▸ Assignment: Restate word for word the lines in the listing below, starting at the line containing "cubic BiK2Cs; Fm-3m, #225;" and ending at the line containing "Sn impurity at", both included; leave out the rest.
==== Extracted data ====
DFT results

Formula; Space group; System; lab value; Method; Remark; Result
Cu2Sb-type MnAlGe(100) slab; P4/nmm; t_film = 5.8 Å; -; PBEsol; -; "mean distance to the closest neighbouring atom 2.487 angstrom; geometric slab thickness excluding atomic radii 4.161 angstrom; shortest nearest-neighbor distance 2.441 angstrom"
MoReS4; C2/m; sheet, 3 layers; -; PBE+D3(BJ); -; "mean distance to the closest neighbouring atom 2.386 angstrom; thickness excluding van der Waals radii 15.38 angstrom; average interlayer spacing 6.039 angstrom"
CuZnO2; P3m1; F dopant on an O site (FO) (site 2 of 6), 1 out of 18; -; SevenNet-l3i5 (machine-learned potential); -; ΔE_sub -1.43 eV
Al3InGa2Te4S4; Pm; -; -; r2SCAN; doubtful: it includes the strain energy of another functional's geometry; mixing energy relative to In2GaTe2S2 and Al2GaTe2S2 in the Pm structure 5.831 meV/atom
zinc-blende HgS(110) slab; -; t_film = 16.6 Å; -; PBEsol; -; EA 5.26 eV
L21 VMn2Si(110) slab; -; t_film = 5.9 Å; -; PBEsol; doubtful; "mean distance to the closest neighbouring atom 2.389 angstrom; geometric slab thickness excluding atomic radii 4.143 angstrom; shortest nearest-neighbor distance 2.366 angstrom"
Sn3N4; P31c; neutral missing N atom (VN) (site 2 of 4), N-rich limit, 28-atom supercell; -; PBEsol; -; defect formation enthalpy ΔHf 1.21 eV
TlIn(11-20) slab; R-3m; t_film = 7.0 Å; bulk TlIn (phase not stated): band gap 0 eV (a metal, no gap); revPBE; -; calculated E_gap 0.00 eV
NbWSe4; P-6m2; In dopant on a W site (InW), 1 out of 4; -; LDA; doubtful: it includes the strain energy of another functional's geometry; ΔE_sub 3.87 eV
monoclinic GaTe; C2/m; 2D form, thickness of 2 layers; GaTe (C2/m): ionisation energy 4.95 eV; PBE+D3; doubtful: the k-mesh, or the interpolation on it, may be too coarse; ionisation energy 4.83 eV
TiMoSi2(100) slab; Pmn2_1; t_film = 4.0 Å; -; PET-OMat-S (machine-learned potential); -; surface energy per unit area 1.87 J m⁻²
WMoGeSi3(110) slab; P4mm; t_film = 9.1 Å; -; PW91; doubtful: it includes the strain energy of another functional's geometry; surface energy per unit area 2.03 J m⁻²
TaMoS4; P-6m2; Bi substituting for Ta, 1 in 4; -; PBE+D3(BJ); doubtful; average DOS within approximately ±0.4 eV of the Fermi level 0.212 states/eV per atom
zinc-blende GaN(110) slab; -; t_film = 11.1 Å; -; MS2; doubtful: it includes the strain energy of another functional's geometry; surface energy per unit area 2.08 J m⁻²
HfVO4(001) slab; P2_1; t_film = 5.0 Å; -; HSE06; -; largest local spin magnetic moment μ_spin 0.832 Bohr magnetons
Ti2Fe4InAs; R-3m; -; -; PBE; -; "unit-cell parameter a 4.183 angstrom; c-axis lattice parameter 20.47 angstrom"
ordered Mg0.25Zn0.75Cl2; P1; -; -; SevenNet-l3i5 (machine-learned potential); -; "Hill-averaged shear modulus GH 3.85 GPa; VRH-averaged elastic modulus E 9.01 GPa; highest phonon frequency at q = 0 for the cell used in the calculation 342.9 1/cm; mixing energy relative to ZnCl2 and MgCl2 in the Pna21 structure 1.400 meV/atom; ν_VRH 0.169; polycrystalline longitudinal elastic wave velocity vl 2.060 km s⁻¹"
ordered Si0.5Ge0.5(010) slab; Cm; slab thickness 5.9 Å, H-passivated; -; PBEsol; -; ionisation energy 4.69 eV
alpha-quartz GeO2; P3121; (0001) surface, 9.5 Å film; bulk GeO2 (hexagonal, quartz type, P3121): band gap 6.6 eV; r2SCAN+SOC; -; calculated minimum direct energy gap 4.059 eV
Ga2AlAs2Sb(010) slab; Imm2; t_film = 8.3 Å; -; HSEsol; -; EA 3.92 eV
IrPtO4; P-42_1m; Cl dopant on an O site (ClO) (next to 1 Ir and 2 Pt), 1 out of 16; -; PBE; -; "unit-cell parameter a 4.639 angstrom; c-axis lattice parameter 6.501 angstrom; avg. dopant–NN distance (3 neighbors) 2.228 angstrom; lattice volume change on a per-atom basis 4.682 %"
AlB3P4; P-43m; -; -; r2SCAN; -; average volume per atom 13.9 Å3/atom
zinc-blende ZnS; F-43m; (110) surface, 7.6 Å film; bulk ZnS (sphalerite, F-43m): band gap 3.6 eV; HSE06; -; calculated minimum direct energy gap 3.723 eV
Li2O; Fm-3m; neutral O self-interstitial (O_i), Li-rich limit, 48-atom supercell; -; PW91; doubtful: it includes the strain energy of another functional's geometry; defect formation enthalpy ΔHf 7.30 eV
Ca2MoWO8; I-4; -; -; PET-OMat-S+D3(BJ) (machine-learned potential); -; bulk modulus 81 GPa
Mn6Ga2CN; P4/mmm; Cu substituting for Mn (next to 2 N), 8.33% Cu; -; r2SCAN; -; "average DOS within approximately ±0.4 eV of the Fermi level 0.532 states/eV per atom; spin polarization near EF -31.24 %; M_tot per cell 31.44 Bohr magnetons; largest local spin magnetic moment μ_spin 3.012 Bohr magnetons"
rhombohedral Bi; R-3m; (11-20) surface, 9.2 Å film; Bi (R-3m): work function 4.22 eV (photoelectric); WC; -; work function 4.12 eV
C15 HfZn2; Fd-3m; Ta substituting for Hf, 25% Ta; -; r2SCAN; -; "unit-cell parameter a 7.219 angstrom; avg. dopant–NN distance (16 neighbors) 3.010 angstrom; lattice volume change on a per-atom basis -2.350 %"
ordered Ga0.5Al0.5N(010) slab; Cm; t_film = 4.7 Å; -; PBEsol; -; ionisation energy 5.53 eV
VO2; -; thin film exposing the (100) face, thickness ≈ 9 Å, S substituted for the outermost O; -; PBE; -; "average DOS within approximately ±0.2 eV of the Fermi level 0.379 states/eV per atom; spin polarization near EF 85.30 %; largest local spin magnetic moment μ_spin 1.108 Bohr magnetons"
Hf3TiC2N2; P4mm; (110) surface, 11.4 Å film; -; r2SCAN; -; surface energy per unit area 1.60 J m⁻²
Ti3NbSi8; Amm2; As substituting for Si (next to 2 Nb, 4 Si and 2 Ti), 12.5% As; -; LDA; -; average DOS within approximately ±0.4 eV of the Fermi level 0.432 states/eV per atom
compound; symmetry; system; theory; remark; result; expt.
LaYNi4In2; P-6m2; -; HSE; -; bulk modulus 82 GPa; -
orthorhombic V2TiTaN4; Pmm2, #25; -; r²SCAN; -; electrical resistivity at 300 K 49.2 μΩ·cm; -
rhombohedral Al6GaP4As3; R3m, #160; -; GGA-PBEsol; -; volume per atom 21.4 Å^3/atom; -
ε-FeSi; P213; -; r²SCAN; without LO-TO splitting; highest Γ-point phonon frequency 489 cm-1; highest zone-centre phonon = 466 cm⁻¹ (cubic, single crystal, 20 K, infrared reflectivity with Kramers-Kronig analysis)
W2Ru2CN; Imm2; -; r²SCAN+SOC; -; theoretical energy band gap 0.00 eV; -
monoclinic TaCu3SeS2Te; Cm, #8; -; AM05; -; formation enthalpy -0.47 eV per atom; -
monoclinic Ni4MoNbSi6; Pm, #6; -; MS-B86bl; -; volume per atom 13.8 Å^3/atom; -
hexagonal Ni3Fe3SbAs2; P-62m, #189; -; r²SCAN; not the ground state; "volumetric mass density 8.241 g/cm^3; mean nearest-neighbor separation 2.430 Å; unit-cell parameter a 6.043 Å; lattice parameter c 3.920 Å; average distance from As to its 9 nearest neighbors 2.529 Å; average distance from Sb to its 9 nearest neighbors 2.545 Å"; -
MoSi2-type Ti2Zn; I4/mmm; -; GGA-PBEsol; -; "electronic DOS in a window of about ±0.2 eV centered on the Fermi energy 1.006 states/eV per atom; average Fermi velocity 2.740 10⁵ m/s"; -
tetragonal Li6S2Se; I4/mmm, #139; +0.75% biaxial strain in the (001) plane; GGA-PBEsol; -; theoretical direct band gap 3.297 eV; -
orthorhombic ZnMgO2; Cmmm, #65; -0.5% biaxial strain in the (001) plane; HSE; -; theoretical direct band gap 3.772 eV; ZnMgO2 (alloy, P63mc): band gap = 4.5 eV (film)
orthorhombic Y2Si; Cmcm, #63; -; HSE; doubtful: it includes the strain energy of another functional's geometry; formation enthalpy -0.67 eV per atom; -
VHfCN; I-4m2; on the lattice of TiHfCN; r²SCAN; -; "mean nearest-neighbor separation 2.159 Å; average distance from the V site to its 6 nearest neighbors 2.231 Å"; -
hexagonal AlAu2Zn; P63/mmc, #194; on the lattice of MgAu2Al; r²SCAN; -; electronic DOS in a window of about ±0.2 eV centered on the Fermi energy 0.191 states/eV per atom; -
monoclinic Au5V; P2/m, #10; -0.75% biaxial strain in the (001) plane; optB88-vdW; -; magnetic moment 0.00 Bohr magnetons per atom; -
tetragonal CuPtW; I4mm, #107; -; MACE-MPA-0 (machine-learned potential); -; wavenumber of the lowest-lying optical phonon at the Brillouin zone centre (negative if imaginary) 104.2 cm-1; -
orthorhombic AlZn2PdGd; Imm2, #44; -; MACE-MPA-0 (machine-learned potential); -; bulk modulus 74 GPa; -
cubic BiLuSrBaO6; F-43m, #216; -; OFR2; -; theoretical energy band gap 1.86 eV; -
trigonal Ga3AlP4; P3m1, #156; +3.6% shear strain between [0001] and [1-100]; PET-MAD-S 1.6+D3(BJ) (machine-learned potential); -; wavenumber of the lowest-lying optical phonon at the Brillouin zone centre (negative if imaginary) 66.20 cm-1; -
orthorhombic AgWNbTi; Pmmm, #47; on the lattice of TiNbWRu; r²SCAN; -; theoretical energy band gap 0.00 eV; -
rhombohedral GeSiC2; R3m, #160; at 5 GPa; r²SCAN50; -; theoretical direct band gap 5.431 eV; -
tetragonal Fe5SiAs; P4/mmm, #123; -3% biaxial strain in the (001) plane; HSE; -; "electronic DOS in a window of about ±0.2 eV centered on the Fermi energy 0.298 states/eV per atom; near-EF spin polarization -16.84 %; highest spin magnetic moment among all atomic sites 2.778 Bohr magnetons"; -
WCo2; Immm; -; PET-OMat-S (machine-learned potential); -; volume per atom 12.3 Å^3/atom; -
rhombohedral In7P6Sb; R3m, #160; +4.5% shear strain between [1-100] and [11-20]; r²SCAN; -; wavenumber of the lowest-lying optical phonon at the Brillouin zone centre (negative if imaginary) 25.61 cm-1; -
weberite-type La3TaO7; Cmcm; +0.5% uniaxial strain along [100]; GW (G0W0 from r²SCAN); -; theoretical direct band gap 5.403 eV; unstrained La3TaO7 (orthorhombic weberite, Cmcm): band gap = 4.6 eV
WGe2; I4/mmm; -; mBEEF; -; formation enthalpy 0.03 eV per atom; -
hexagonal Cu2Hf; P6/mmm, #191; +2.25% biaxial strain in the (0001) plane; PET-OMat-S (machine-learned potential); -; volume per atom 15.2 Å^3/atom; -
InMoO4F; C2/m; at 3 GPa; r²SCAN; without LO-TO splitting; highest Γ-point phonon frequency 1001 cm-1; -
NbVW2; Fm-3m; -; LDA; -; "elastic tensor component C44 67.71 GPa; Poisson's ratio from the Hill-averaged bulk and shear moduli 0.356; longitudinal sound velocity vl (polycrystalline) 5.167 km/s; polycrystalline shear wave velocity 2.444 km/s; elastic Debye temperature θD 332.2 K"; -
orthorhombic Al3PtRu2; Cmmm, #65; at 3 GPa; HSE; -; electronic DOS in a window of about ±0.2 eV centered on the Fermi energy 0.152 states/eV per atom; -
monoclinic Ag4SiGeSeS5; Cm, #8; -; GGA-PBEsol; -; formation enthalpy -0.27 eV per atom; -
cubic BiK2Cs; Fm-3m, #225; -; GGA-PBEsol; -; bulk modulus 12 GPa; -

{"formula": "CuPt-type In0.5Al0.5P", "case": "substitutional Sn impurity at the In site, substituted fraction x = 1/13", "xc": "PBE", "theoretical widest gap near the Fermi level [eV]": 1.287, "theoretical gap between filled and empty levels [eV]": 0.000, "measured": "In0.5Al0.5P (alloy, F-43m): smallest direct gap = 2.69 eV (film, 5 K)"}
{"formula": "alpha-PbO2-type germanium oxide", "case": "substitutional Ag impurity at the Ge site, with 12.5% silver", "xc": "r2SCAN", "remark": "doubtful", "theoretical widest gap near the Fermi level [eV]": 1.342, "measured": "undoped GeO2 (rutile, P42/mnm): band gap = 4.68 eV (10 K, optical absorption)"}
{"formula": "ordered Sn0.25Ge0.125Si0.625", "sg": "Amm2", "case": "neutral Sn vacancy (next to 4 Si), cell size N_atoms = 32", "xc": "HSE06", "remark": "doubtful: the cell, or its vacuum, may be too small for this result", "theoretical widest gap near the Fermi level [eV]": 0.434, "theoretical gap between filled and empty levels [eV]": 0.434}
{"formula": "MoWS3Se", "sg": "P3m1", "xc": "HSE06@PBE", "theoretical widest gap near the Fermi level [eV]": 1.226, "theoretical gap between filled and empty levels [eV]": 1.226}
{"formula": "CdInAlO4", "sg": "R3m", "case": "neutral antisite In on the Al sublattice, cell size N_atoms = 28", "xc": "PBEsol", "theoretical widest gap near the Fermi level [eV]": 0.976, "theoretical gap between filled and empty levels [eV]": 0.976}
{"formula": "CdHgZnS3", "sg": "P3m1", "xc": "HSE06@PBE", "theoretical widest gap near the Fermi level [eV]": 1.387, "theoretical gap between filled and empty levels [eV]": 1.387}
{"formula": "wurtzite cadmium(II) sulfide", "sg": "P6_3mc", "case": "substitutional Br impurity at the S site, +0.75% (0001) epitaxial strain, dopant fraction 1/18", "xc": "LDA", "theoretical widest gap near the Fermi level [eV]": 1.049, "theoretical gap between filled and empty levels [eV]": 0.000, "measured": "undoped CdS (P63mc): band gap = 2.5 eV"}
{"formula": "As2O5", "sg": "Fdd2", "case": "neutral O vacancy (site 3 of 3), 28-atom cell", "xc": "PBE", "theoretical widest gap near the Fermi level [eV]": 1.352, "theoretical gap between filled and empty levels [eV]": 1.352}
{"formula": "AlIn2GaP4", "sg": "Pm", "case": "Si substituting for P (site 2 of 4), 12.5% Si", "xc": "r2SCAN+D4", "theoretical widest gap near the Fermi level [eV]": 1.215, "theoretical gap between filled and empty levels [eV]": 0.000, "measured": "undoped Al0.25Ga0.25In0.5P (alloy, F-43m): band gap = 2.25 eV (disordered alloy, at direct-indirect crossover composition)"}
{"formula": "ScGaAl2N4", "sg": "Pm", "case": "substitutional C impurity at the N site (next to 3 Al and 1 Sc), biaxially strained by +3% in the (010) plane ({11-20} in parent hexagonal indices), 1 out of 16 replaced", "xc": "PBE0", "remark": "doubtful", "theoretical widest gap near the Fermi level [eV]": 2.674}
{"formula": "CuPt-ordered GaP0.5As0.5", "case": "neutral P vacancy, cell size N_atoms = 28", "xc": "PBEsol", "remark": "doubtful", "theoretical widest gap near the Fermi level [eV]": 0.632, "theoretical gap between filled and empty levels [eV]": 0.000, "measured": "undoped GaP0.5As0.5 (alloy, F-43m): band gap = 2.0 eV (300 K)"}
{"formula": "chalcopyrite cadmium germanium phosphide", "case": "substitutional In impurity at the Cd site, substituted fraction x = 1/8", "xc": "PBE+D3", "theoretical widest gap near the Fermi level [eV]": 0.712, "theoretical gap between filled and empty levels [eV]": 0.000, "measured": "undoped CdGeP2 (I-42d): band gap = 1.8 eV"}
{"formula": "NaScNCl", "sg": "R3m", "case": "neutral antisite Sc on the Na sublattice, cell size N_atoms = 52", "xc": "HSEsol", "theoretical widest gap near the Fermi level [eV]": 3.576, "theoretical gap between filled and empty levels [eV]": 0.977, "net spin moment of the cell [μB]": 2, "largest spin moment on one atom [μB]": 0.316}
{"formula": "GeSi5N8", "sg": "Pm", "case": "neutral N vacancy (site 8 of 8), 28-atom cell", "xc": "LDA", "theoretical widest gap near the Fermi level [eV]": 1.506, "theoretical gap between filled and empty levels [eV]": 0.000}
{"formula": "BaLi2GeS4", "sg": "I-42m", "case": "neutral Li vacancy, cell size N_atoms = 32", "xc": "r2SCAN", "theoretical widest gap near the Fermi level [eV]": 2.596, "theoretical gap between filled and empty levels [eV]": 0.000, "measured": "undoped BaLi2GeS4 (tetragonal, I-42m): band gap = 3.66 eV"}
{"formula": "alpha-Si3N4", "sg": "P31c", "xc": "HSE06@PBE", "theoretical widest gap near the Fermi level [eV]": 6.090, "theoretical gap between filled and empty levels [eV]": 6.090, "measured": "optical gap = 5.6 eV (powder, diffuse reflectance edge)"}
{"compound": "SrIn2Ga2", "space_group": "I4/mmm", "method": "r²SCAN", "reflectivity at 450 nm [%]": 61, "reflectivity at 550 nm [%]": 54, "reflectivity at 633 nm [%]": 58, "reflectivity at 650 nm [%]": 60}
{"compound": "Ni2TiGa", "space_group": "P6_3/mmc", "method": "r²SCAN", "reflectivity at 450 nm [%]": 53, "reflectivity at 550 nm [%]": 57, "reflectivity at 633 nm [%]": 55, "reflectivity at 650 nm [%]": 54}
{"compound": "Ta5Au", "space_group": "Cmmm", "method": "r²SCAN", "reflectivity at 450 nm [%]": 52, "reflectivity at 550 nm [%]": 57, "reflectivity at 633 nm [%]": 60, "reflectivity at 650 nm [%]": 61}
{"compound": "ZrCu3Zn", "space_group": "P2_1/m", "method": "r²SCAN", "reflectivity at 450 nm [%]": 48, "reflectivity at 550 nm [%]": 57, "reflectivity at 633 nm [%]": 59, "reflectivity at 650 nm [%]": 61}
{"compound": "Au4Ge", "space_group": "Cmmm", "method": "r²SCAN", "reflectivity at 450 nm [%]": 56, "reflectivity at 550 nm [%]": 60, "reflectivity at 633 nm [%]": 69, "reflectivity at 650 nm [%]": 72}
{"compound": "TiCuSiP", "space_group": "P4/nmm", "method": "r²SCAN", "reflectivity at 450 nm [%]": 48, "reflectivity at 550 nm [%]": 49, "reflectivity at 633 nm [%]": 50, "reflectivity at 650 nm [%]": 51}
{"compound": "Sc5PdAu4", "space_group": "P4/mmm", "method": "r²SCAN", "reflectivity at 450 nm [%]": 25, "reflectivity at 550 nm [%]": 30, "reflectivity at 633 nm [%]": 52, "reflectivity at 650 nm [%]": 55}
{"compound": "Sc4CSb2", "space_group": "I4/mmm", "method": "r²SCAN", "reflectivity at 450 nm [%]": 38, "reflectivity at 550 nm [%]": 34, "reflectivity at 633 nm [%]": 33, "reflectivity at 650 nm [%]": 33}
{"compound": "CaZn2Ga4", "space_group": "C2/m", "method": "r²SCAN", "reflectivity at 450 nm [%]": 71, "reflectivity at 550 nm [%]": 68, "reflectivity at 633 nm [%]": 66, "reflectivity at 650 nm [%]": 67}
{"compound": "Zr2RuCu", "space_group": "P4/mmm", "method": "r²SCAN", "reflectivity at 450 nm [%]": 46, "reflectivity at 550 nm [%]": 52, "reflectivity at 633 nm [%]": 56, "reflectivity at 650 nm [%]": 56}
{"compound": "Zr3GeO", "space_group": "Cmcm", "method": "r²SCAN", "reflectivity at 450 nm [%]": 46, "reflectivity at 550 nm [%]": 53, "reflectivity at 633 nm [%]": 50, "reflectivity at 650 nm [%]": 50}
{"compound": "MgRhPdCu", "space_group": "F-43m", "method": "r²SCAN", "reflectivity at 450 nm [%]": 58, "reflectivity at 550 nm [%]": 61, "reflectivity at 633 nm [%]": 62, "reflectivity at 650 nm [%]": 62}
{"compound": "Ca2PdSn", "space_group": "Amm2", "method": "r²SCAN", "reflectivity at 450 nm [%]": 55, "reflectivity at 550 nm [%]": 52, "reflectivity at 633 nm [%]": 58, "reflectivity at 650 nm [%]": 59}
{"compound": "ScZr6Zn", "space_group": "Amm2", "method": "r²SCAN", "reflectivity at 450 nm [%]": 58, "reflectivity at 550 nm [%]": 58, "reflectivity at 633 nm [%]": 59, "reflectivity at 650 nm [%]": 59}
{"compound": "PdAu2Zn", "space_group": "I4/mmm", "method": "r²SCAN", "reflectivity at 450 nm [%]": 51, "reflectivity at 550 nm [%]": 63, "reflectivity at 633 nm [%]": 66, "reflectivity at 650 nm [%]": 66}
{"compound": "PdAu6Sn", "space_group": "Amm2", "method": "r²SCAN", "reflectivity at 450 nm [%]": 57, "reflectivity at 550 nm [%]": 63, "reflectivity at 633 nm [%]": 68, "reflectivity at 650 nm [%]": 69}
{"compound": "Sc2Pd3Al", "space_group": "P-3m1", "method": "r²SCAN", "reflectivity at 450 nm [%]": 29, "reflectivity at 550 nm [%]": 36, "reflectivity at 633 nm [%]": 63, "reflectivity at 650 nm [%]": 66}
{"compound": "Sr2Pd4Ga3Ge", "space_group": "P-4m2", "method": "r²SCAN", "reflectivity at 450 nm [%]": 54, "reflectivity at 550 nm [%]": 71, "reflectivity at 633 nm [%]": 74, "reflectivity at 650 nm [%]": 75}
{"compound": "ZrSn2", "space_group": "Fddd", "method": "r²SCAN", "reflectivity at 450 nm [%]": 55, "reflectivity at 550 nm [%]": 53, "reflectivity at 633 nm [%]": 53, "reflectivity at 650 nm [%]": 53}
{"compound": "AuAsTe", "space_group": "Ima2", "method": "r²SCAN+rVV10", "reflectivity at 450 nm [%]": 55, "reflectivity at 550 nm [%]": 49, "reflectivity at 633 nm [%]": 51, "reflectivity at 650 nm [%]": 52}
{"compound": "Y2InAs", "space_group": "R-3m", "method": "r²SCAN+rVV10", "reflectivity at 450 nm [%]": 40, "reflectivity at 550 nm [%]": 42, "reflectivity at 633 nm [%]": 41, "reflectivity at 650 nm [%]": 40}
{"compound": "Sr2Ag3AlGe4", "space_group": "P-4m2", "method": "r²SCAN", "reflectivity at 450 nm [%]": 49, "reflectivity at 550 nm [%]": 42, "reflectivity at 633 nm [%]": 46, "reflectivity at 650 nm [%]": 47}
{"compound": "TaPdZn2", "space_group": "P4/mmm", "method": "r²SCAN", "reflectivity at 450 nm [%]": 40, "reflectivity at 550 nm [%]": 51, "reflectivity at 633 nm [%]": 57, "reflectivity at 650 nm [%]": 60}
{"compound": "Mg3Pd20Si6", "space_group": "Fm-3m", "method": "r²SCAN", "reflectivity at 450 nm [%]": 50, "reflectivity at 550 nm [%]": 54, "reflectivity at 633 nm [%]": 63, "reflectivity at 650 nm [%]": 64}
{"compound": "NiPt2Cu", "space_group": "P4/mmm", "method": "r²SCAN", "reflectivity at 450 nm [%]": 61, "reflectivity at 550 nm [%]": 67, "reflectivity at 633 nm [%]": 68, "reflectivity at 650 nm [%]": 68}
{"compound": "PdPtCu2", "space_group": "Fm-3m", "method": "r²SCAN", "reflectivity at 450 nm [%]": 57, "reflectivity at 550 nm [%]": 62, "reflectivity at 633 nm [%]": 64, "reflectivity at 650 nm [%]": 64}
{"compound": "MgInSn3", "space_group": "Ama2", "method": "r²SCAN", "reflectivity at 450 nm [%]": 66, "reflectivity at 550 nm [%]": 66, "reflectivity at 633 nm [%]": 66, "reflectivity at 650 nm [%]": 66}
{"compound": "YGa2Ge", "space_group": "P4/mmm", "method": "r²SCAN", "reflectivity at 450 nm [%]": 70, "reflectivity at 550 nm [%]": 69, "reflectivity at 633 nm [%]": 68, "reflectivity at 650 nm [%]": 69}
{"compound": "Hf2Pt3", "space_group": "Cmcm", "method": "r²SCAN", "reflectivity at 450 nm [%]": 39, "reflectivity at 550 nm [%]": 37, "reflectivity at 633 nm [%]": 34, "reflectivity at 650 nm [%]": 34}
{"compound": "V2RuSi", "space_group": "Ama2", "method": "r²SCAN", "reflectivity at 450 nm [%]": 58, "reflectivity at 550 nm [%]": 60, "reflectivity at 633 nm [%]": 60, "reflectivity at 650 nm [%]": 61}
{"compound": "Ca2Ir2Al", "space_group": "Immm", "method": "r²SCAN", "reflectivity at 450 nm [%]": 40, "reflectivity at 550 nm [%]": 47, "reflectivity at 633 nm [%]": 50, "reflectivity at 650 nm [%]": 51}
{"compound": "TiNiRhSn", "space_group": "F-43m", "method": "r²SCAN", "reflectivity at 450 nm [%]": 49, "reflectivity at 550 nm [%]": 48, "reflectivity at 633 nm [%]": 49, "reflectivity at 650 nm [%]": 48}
====
▸ Written solution:
cubic BiK2Cs; Fm-3m, #225; -; GGA-PBEsol; -; bulk modulus 12 GPa; -

{"formula": "CuPt-type In0.5Al0.5P", "case": "substitutional Sn impurity at the In site, substituted fraction x = 1/13", "xc": "PBE", "theoretical widest gap near the Fermi level [eV]": 1.287, "theoretical gap between filled and empty levels [eV]": 0.000, "measured": "In0.5Al0.5P (alloy, F-43m): smallest direct gap = 2.69 eV (film, 5 K)"}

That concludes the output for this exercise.